Let us assume that the benefit given to society (ease of transportation) is greater than the harm the railway causes (noise and air pollution). This means that constructing the new railway will give a net benefit to society.

Nevertheless, this decision can't be classified as a Pareto improvement. Although a party is benefiting from this action, another group is also getting harmed. 

In monetary terms, suppose that the total transportation benefits that the railway brings are worth $10 billion. However, the harm it will cause amounts to $2 billion. Therefore, if the cost of building the railway is $3 billion, society will experience a net gain of 10 - 2 - 3 = $5 billion.

Can the government compensate the ones that will be negatively affected by the construction of the new railway? The government can spend $2 billion to improve the welfare of those citizens living nearby the railway (either through welfare programs or direct financial compensation).
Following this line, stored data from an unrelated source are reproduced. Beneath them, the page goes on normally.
DFT results

[r²SCAN] tetragonal HfO4Sn [I-4m2], hafnium 4f core state, reference: hafnium, in space group 194: binding energy from the valence band top = 13.91 eV, binding energy shift = -0.29 eV, initial state part of the shift = -2.41 eV, screening part of the shift = 2.12 eV
[HSE] Ba2CuSi2O7 [P-421m], O 1s core level: binding energy from the valence band top = 527.24 eV
[r²SCAN] wurtzite MgSe, magnesium 2p core state, reference: magnesium, in space group 194: binding energy from the valence band top = 49.19 eV, binding energy shift = -0.31 eV, initial state part of the shift = -1.76 eV, screening part of the shift = 1.45 eV
[HSE] tetragonal BaS2Se [P-42_1m], selenium 3d5/2 core state: binding energy from the valence band top = 54.07 eV
[r²SCAN+U] rhombohedral Ba6Ni5O15 [R32], barium 3d5/2 core state: binding energy from the valence band top = 776.91 eV
[r²SCAN] tetragonal O5SiSr3 [P4/ncc], strontium 3d core state, reference: strontium, in space group 225: binding energy from the valence band top = 131.81 eV, binding energy shift = -2.39 eV, initial state part of the shift = -4.24 eV, screening part of the shift = 1.85 eV
[HSE] monoclinic Ga7N8Sc [Cm], nitrogen 1s core state: binding energy from the valence band top = 394.22 eV
[HSE] Ba3V2O8 [R-3m], Ba 3d5/2 core level: binding energy from the valence band top = 772.94 eV
[HSE] triclinic CuFNbO3 [P-1], oxygen 1s core state: binding energy from the valence band top = 526.81 eV
[r²SCAN] wurtzite BeO [P6_3mc], beryllium 1s core state, reference: beryllium, in space group 194: binding energy from the valence band top = 110.34 eV, binding energy shift = -1.46 eV, initial state part of the shift = -4.20 eV, screening part of the shift = 2.74 eV
[r²SCAN] orthorhombic Ba4OP2 [Cmce], barium 3d core state, reference: barium, in space group 229: binding energy from the valence band top = 779.51 eV, binding energy shift = -0.99 eV, initial state part of the shift = -1.98 eV, screening part of the shift = 1.00 eV
[r²SCAN] PtS [P42/m], Pt 4f core level, reference: platinum, in space group 225: binding energy from the valence band top = 71.79 eV, binding energy shift = 0.72 eV, initial state part of the shift = -0.35 eV, screening part of the shift = 1.07 eV
[HSE] orthorhombic Cu2S4SiZn [Pmn2_1], zinc 2p3/2 core state: binding energy from the valence band top = 1018.92 eV
[HSE] pseudowollastonite-type O3SiSr, strontium 3d5/2 core state: binding energy from the valence band top = 129.29 eV
[HSE] cubic AlAs4In3 [P-43m], indium 3d5/2 core state: binding energy from the valence band top = 441.19 eV
[r²SCAN] orthorhombic SV [Cmcm], vanadium 2p core state, reference: vanadium, in space group 229: binding energy from the valence band top = 512.37 eV, binding energy shift = 0.27 eV, initial state part of the shift = -0.70 eV, screening part of the shift = 0.97 eV
[HSE] monoclinic MoO6Y2, yttrium 3d5/2 core state: binding energy from the valence band top = 153.68 eV
[r²SCAN] cubic GaIn3O6 [Ia-3], indium 3d core state, reference: indium, in space group 139: binding energy from the valence band top = 442.46 eV, binding energy shift = -1.44 eV, initial state part of the shift = -3.13 eV, screening part of the shift = 1.70 eV
[r²SCAN] Ga8BiAs7 [F-43m], As 3d core level, reference: arsenic, in space group 166: binding energy from the valence band top = 40.76 eV, binding energy shift = -0.94 eV, initial state part of the shift = -1.16 eV, screening part of the shift = 0.22 eV
[r²SCAN] defect spinel O8Ti3Zn2, zinc 2p core state, reference: zinc, in space group 194: binding energy from the valence band top = 1019.16 eV, binding energy shift = -2.64 eV, initial state part of the shift = -4.44 eV, screening part of the shift = 1.79 eV
[r²SCAN] rhombohedral B2BaO6Zr [R-3], zirconium 3d core state, reference: zirconium, in space group 194: binding energy from the valence band top = 180.10 eV, binding energy shift = 1.30 eV, initial state part of the shift = -1.22 eV, screening part of the shift = 2.52 eV
[r²SCAN+U] rhombohedral BiFeO3 [R3m], bismuth 4f7/2 core state: binding energy from the valence band top = 157.14 eV
[HSE] chalcopyrite CuGaTe2 [I-42d], tellurium 3d5/2 core state: binding energy from the valence band top = 569.73 eV
[HSE] stannite Cu2GeHgS4, germanium 3d5/2 core state: binding energy from the valence band top = 29.96 eV
[r²SCAN] tetradymite-type Sb2SeTe2 [R-3m], tellurium 3d core state, reference: NiTe2, in space group 164: binding energy from the valence band top = 572.64 eV, binding energy shift = 0.02 eV, initial state part of the shift = -0.28 eV, screening part of the shift = 0.30 eV
[r²SCAN] tetragonal Mg2P4SiSn [I-4], phosphorus 2p core state, reference: CoP, in space group 62: binding energy from the valence band top = 127.28 eV, binding energy shift = -2.22 eV, initial state part of the shift = -2.82 eV, screening part of the shift = 0.59 eV
[HSE] double perovskite Ba2NbO6Y, niobium 3d5/2 core state: binding energy from the valence band top = 203.04 eV
[HSE] tetragonal BaO3Zr [I4/mcm], barium 3d5/2 core state: binding energy from the valence band top = 773.31 eV
[r²SCAN] HP-clinoenstatite MgO3Si, oxygen 1s core state, reference: IrO2, in space group 136: binding energy from the valence band top = 529.40 eV, binding energy shift = -0.60 eV, initial state part of the shift = -3.56 eV, screening part of the shift = 2.96 eV
[HSE] cubic Al3InP4 [P-43m], aluminum 2p3/2 core state: binding energy from the valence band top = 72.46 eV
[HSE] chalcopyrite-type P2SnZn, tin 3d5/2 core state: binding energy from the valence band top = 482.69 eV
[r²SCAN+U] V2O3 [C2/c], V 2p3/2 core level: binding energy from the valence band top = 514.55 eV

This way, no party is left "worse off" because those negatively affected were compensated with money. However, several problems can arise from this plan:

  1. Many citizens who weren't affected by the construction may demand assistance from the government. The government must carefully decide who to compensate.
  2. Usually, the harm caused by the building to people's health and mental state (noise and pollution) cannot be measured in monetary terms.
  3. Similarly, the damage caused to the environment can't always be compensated for with money.

Similar theories

As mentioned, any decision that will improve a person's or group's well-being without making anyone worse off is known as a Pareto improvement. However, the conditions for this improvement to happen are pretty strict.
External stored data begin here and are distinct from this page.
Computed values

Compound & System & Functional & Remark & Result \\
\hline
the aqueous cleavage of the In-O bond of In(OH)2(H2O)-OIn(OH)2(H2O) (a cluster model of In2O3) by oxalic acid & 3 further explicit waters, etchant at 1 mol/L, a path on which the metal first binds the new group & ωB97M-V/SMD//B3LYP-D4 & this method missed its lab check; includes the metal's uptake of water; the metal may hold too few waters; forms with a further bridge, which can be much lower, were left out & electronic energy change on forming the reactant complex from the isolated reactants -174.0 kJ mol⁻¹; electronic energy of transition state 1 (indium–oxygen bond formation) referenced to the infinitely separated reactants -133.0 kJ mol⁻¹; relative electronic energy of IM1 with the bond uncleaved and a new non-water group on the metal center (separated reactants as zero) -198.1 kJ mol⁻¹; electronic energy change from the separated reactants to the second transition state, in which a new In–O bond is formed -169.4 kJ mol⁻¹; ΔEel of INT2 vs. separated reactants (scissile bond intact, new non-aqua ligand on the metal) -223.5 kJ mol⁻¹; relative electronic energy of the product complex (separated reactants set to zero) -176.3 kJ mol⁻¹ \\
AlCl3F* → AlCl2F* + Cl* on Al/Ir-terminated IrAl(110) & - & RPBE//rev-vdW-DF2 & - & activation energy from the adsorbed reactant 0.70 eV \\
clean monoclinic HfO2(001) surface & etch step *HfCl + HCl(g) → *HfCl-Cl + H (on 1 O) (HCl splitting its H-Cl bond; once the site has reacted with 1 HCl), 1.06 nm² cell & transition-state theory on rev-vdW-DF2//r2SCAN+rVV10 & not checked against measurements; the surface is metastable, as it has a lower form & log10(rate/s⁻¹) per free site, from the gas at 1 Torr and 25 °C 4.4; log10(rate/s⁻¹) per free site, from the gas at 1 Torr and 250 °C 3.5; log10(rate/s⁻¹) per free site, from the gas at 1 Torr and 600 °C 3.1; common logarithm of the elementary-step rate constant in s⁻¹ at 25 °C, referenced to the adsorbed state 11.0; common logarithm of the elementary-step rate constant in s⁻¹ at 250 °C, referenced to the adsorbed state 11.3 \\
otherwise H-passivated GaN(0001) slab in which one Sc replaces the nearest like top-layer atom not bonded to the reactive site & reaction NH2* + H* → NH3(g) (recombinative desorption) at two neighbouring top atoms (Ga-NH2 and Ga-H), H on three top atoms in four, 1.05 nm² cell & transition-state theory on RPBE//r2SCAN+rVV10 & r2SCAN+rVV10 missed its lab check on barriers; the products lie above the transition state; the surface rearranged as it relaxed & log10 of the rate coefficient for crossing the barrier, in s⁻¹, at 700 °C 3.1; log10 of the rate coefficient for crossing the barrier, in s⁻¹, at 900 °C 4.9; log10 of the rate coefficient for crossing the barrier, in s⁻¹, at 1100 °C 6.2 \\
La + Au system (two neutral atoms in free space) & lowest electronic state found & scalar-relativistic r2SCAN & - & energy of the next electron configuration found above the lowest at 0.4 Å separation 0.02 eV; energy of the next electron configuration found above the lowest at 0.6 Å separation 0.40 eV; energy of the next electron configuration found above the lowest at 0.7 Å separation 0.36 eV; energy of the next electron configuration found above the lowest at 0.8 Å separation 0.12 eV; energy of the next electron configuration found above the lowest at 0.9 Å separation 0.02 eV; energy of the next electron configuration found above the lowest at 1 Å separation 0.27 eV \\
first intermediate in the aqueous cleavage of the Si-Si bond of Si(GeH3)(SiH3)(OH)-SiH3 (a cluster model of SiGe) by F⁻ & 3 further explicit waters, etchant at 1 mol/L, associative path; at this point: adduct & B3LYP-D4/C-PCM & - & Si–Si distance to the leaving group 2.349 Å; new Si–F bond length 1.802 Å; angle between the newly formed bond and the leaving-group bond 93 ° \\
Ge(110):H (1 H per top Ge) & etch step (*Ge)(*GeH)2GeH + HF(g) + H2O(g) → (*Ge)(*GeH)2GeF + H2(g) + H2O(g) (HF replacing H, with H2O as the proton's relay), 1.36 nm² cell & rev-vdW-DF2//r2SCAN+rVV10 & r2SCAN+rVV10 missed its lab check on barriers & energy barrier from the adsorbed reactants to the transition state 1.35 eV; energy of the transition state with respect to the infinitely separated reactants 0.72 eV; backward activation energy Ea,b (adsorbed products as reference) 1.51 eV \\
O_i defect in amorphous In-Zn oxide, cation ratio In:Zn = 2:1 & - & HSE06 (relaxed in HSE06) & a learned potential made the glass; not checked against measurements, and a related check on crystals missed & site-to-site standard deviation of the 0/-2 thermodynamic transition level 0.16 eV; site-to-site standard deviation of the 0/-1 thermodynamic transition level 0.26 eV; site-to-site standard deviation of the -1/-2 thermodynamic transition level 0.18 eV; std. dev. among sites of the 0/-2 transition energy level w.r.t. the VBM 0.16 eV; std. dev. among sites of the 0/-1 transition energy level w.r.t. the VBM 0.25 eV; std. dev. among sites of the -1/-2 transition energy level w.r.t. the VBM 0.19 eV \\
amorphous InGaO_x (In/Ga = 2/1) & In atom (neighbours O at 2.16, 2.20, 2.24, 2.24 and 2.27 Å; H at 1.90 Å; nearest metal In at 3.27 Å; 1.9 Å from the defect) at an O vacancy holding two H (charge +2; as one H on metal and a hydroxyl; the missing O was bonded to 4 In; nearest metals In at 2.1 Å, In at 2.2 Å, In at 2.3 Å, In at 2.6 Å and In at 3.6 Å) & r²SCAN & such values missed their lab check, which had only other elements; a learned potential made the glass & ¹¹⁵In nuclear quadrupole coupling constant (C_Q) 77 MHz; asymmetry parameter η of the electric field gradient tensor 0.46 \\
O vacancy with added H near the amorphous Al2O3/amorphous InGa3Zn2O8 interface & 0.4 Å into the amorphous Al2O3 from interface 2 & HSE & one site in one model; includes a wider rearrangement of the stack; a lower structure may be missing; the passivant doesn't stay bonded at the defect; not checked against measurements & reaction energy of passivation with H2 as the atomic reservoir, EF at midgap of amorphous InGa3Zn2O8 (negative if exothermic) -1.58 eV \\
single Ca vacancy at the Ca-terminated (111) surface of C15 Al2Ca & top atoms shifted to the lowest form found in the cut's own cell & RPBE & not checked against measurements; this form of the face wouldn't be stable in equilibrium & ΔEf^eff vs. stoichiometric bulk at 300 °C 0.05 eV \\
an isolated pair of neutral F and Ni atoms & lowest electronic state found, relative to the separate atoms & scalar-relativistic LDA & not checked against measurements & interaction potential at an internuclear distance of 0.4 Å 962.3 eV; interaction potential at an internuclear distance of 0.45 Å 666.5 eV; interaction potential at an internuclear distance of 0.5 Å 471.2 eV; interaction potential at an internuclear distance of 0.6 Å 250.1 eV; interaction potential at an internuclear distance of 0.7 Å 141.5 eV; interaction potential at an internuclear distance of 0.8 Å 82.72 eV \\
bare Si(111), with adatoms and rest atoms (2×2) & reacted HfCl4 (split into Cl3Hf (on Si) and Cl (on Si)), coverage 0.65 per nm² & r2SCAN on r2SCAN+rVV10 geometries & the real surface's full reconstruction is left out; other products may be lower & vacuum-level shift upon adsorption (vs. the adsorbate-free surface) 0.43 eV \\
Na + Cl system (two neutral atoms in free space) & lowest electronic state found, relative to the separate atoms & scalar-relativistic Hartree-Fock & not checked against measurements & interaction potential at an internuclear distance of 0.4 Å 910.7 eV; interaction potential at an internuclear distance of 0.45 Å 699.8 eV; interaction potential at an internuclear distance of 0.5 Å 526.9 eV; interaction potential at an internuclear distance of 0.6 Å 294.9 eV; interaction potential at an internuclear distance of 0.7 Å 173.1 eV; interaction potential at an internuclear distance of 0.8 Å 107.5 eV \\
solid W(iPr-amd)(C5Me5)(NtBu) & molecular crystal, space group Pnma, 4 formula units per primitive cell & rev-vdW-DF2 & - & d_avg(W–N) 2.028 Å; d_avg(W–C) 2.356 Å; min. intermol. H-H dist. 2.00 Å; min. intermol. C-C dist. 3.26 Å; closest intermolecular C···H contact 2.76 Å \\
gaseous WCl5(NHMe2)⁻ & anion of: pentachloro(dimethylamine)tungsten & ωB97M-V//ωB97X-D3(BJ) & - & ground-state spin multiplicity (2S + 1) 3 \\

Therefore, numerous other theories present slightly less demanding criteria. The two main alternative approaches are:

  1. Kaldor-Hicks efficiency
  2. Bayesian efficiency

Kaldor-Hicks efficiency

A Kaldor-Hicks improvement also gives a net benefit to society. However, it does not require that no party experiences a decrease in their welfare like a Pareto improvement. Therefore, a Kaldor-Hicks improvement represents an enhanced version of Pareto's principles from a practical standpoint.

As long as the net outcome benefits society, any decision is considered a Kaldor-Hicks improvement, even if someone is worse off. It is only required that the gains be more significant than the losses, creating net positive welfare.

Since the gain is greater than the loss for society, there is no need to compensate the individuals who got harmed to be classified as a Kaldor-Hicks improvement. 

Bayesian Efficiency

Bayesian efficiency is another branch of Pareto's theories. The only difference is that the Bayesian principle breaks one of the critical assumptions of the latter: all market participants have perfect information. 

Bayesian efficiency is characterized by incomplete information. It is a situation where no decision can be made that leaves an agent better off without leaving another agent worse off. 

It can be practically applied more than Pareto's principle. That is often because market participants hide their information and strategies.